■ DOCUMENT SECTION:

::::::::

THE ASSOCIATION OF MUSLIM BROTHERS
Against the background of terrorist violence of the last
five years, the exploits of the Zarqawi
group in Iraq, the arrival in power of Hamas
in Palestine, the electoral successes of Islamists in Egypt have finally
attracted the attention of observers to the Association of Muslims Brothers and
its politico-military offshoots: the Jamaa
Islamiyyah (Islamic groups) more often known by their local or adopted
names (Islamic Jihad, GIA, GICM, Al Qaeda, Zarqawi group etc). The belated
discovery by the Western media of a movement that had been making its presence
felt since the middle of the 20th century in most political
developments in the Arab and Muslim world, and whose name is synonymous with
exclusion, violence, isolation and confrontation with the rest of the world.
Fuelled by the internal contradictions of the Muslim developing world, by the inequalities and injustices of the North-South relationship, able to profit from the political, economic and social disorder affecting Muslim communities, the Brotherhood has become – especially after the collapse of the Communist bloc – the only transnational actor capable of managing and turning the political and social differences of the Muslim world to its advantage.
Founded in 1928 in Ismailia in Egypt by the educator Hassan al-Banna (grandfather of the well-known Tariq Ramadan) who himself had no religious background or legitimacy, the Brotherhood initially – along the lines of a number of modernist Muslim theoreticians (Jamaleddin al-Afghani, Mohammad Abdu, Rashid Rida) wished to become the reform movement of an Islam in retreat whose followers had been unable to keep up with changes in the modern world, and as a result placed under the foreign domination of predatory colonial powers. But, rather than forming a basis in modernity and flexibility, Hassan al-Banna made the resolute choice to go with reaction and confrontation.
The basic political principle of the founders of the
Brotherhood arose from a simple – if not simplistic – syllogism:
- Islam had known an unrivalled glory and influence during
the Golden Age of its founding ancestors (salaf);
- However all of its innovative interpretations and
developments only led to ruin and servitude;
- Therefore, the answer is to begin again with a slate clean
of all these innovations, and return to the origins of Islam, imitating (tabligh)

::::::::

■ TASK ITEM A: Using the text on the Association of Muslim Brothers, explain in one to three sentences why the founders concluded that "the answer is to begin again with a slate clean of all these innovations".
■ TASK ITEM B: According to the text on the Association of Muslim Brothers, in what year did Hassan al-Banna found the Brotherhood?

■ INFORMATION PROVIDED:

::::::::

V_O in low-density a-InGaZnO4 (5.24 g/cm³), mean of the values at the individual sites | HISS (remark: a learned potential made the glass; not checked against measurements) | E_a,min (single vacancy hop, q = +2): 0.78 eV
α-cristobalite SiO2(101) slab with single (Q3) silanols at a coverage of 4.9 nm⁻², O atom (in C6H19AlHfN3O2; bonded to H and Al; accepting an H bond from O) of the adsorbed product of the step Al-O-H* + Hf(NMe2)4 → Al-O-Hf(NMe2)3* + HNMe2 (earlier: AlMe3 monomer binds at O-H and loses Me as CH4, then H2O replaces the grafted group's Me with OH, releasing CH4 (twice)), 0.61 nm⁻² coverage | r2SCAN ΔSCF on r2SCAN+rVV10 geometries (remark: not checked against measurements; the product may have lower forms) | ΔBE(O 1s) vs. gas-phase H2O (reference O bonded to 2 H): -1.97 eV | O 1s initial-state shift vs. O bound to 2 H in H2O(g): 0.04 eV | final-state effect on the O 1s core-electron binding energy shift from O bonded to 2 H in gaseous H2O: -2.01 eV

::::::::

■ TASK ANSWER A: The founders held that Islam had known an unrivalled glory and influence during the Golden Age of its founding ancestors (salaf). In their view, all of its innovative interpretations and developments had only led to ruin and servitude.

■ TASK ANSWER B: He founded it in 1928.